DOCUMENT SECTION —
>>>

A motley crew of amateurs formed a chorus variously portraying Carthaginian courtiers, followers of a witches’ coven and sailors. Well-schooled in the characteristic physical gestures and movements, with singing similarly ranging from lusty roistering to sadly sober, they gave it their all. The greater vocal polish came from the young cast, some already launched on singing careers, all handled with the utmost care by conductor Jonathan Lyness, notably in his accompaniment to their recitatives.

Director Richard Studer was also the designer of the starkly simple but highly effective set: against a backdrop at the west end of the cathedral, an uncomplicated metal structure formed a central high pavilion on a raised dais, elegantly framing the action. The chorus, dressed in black, sported the quirky addition of a pale golden patch on their left cheekbones, while the titular pair of Queen Dido and Aeneas, in standout white, had more elaborate golden facial adornments befitting their regal and heroic status. Dido’s handmaidens wore burgundy; they scattered petals like drops of blood, that colour then resonating in the long length of velvet that became a river of blood, finally wrapped around the dying Dido.

Dido’s tragic demise is implicit from her first aria, and Kathy Macaulay’s graceful bearing and focused soprano also carried an air of vulnerability from the outset. Dido’s reluctance in accepting the encouragement to marry Aeneas from her chief handmaiden, Belinda (the expressive Alaw Grug Evans), is borne out; potential happiness is thwarted by the evil Sorceress and her witches, intent on deceiving Aeneas to ensure the ultimate destruction of Carthage. The inexorable progress towards Dido’s final aria, When I am lain in earth, which makes Purcell’s ending so unfailingly moving, brings the tragedy full circle.

Heartbreaking as it is, it’s nevertheless a mercy to reflect that librettist Nahum Tate – who had given Shakespeare’s King Lear a happy ending – did not meddle here, perhaps at Purcell’s bidding. With the sad tread of the ground bass underpinning the words, each of Dido’s repeated utterances of “Remember me!” seemed ever more urgent. The MWO string ensemble echoed the mood of lament. The hushed silence at the end said it all.

<<<

WORK TASK — In the review of the Dido and Aeneas performance, what color did Dido's handmaidens wear?

EXTRACTED ENTRIES —
>>>

Relaxed structures: Mn2AuS4

In Mn2AuS4, one Au atom in 4 was replaced by Cu, Ag or Bi. All runs used one cell of 28 atoms, in which the atoms and the lattice relaxed.

Mn2AuS4 (Fd-3m), spin-polarized, relaxed in PBEsol:
{"group": "Fd-3m", "origin": 2, "cell": {"a": 9.793}, "sites": [["Au", "8a", 0.125, 0.125, 0.125], ["Mn", "16d", 0, 0, 0.5], ["S", "32e", 0.0148, 0.0148, 0.7352]]}

Cu substituting for Au in Mn2AuS4 (Fd-3m), 1 in 4, spin-polarized, relaxed in PBEsol:
{"group": "P-4m2", "cell": {"a": 6.881, "c": 9.738}, "sites": [["Au", "1c", 0.5, 0.5, 0.5], ["Au", "2g", 0, 0.5, 0.251], ["Cu", "1a", 0, 0, 0], ["Mn", "4j", 0, 0.249, 0.6289], ["Mn", "4k", 0.247, 0.5, 0.8777], ["S", "4j", 0, 0.2216, 0.3917], ["S", "4j", 0, 0.2681, 0.8685], ["S", "4k", 0.2204, 0.5, 0.6426], ["S", "4k", 0.2805, 0.5, 0.112]]}

Cu substituting for Au in Mn2AuS4 (Fd-3m), 1 in 4, spin-polarized, relaxed in HISS (doubtful):
{"group": "P-4m2", "cell": {"a": 7.049, "c": 10.633}, "sites": [["Au", "1c", 0.5, 0.5, 0.5], ["Au", "2g", 0, 0.5, 0.2502], ["Cu", "1a", 0, 0, 0], ["Mn", "4j", 0, 0.249, 0.6297], ["Mn", "4k", 0.2458, 0.5, 0.8769], ["S", "4j", 0, 0.2263, 0.3859], ["S", "4j", 0, 0.2655, 0.8715], ["S", "4k", 0.2263, 0.5, 0.6377], ["S", "4k", 0.2755, 0.5, 0.1149]]}

Ag substituting for Au in Mn2AuS4 (Fd-3m), 1 in 4, spin-polarized, relaxed in PBEsol:
{"group": "P-4m2", "cell": {"a": 6.934, "c": 9.805}, "sites": [["Ag", "1a", 0, 0, 0], ["Au", "1c", 0.5, 0.5, 0.5], ["Au", "2g", 0, 0.5, 0.2499], ["Mn", "4j", 0, 0.2506, 0.6244], ["Mn", "4k", 0.2503, 0.5, 0.8743], ["S", "4j", 0, 0.2202, 0.3897], ["S", "4j", 0, 0.2808, 0.8591], ["S", "4k", 0.2205, 0.5, 0.6392], ["S", "4k", 0.2796, 0.5, 0.1101]]}

Ag substituting for Au in Mn2AuS4 (Fd-3m), 1 in 4, spin-polarized, relaxed in HISS (doubtful):
{"group": "P-4m2", "cell": {"a": 7.183, "c": 10.515}, "sites": [["Ag", "1a", 0, 0, 0], ["Au", "1c", 0.5, 0.5, 0.5], ["Au", "2g", 0, 0.5, 0.2494], ["Mn", "4j", 0, 0.2496, 0.621], ["Mn", "4k", 0.2508, 0.5, 0.8703], ["S", "4j", 0, 0.2282, 0.3911], ["S", "4j", 0, 0.2762, 0.8511], ["S", "4k", 0.2221, 0.5, 0.6227], ["S", "4k", 0.2763, 0.5, 0.1176]]}

Bi substituting for Au in Mn2AuS4 (Fd-3m), 1 in 4, spin-polarized, relaxed in PBEsol:
{"group": "P-4m2", "cell": {"a": 7.006, "c": 9.857}, "sites": [["Au", "1c", 0.5, 0.5, 0.5], ["Au", "2g", 0, 0.5, 0.2481], ["Bi", "1a", 0, 0, 0], ["Mn", "4j", 0, 0.251, 0.6178], ["Mn", "4k", 0.2627, 0.5, 0.8734], ["S", "4j", 0, 0.2184, 0.3874], ["S", "4j", 0, 0.3012, 0.8487], ["S", "4k", 0.2206, 0.5, 0.6361], ["S", "4k", 0.2792, 0.5, 0.1087]]}

Bi substituting for Au in Mn2AuS4 (Fd-3m), 1 in 4, spin-polarized, relaxed in HISS (doubtful):
{"group": "P-4m2", "cell": {"a": 7.437, "c": 10.21}, "sites": [["Au", "1c", 0.5, 0.5, 0.5], ["Au", "2g", 0, 0.5, 0.258], ["Bi", "1a", 0, 0, 0], ["Mn", "4j", 0, 0.2535, 0.6175], ["Mn", "4k", 0.2615, 0.5, 0.8723], ["S", "4j", 0, 0.2222, 0.379], ["S", "4j", 0, 0.2853, 0.8571], ["S", "4k", 0.2278, 0.5, 0.6313], ["S", "4k", 0.2681, 0.5, 0.1134]]}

<<<

YOUR SOLUTION — Burgundy.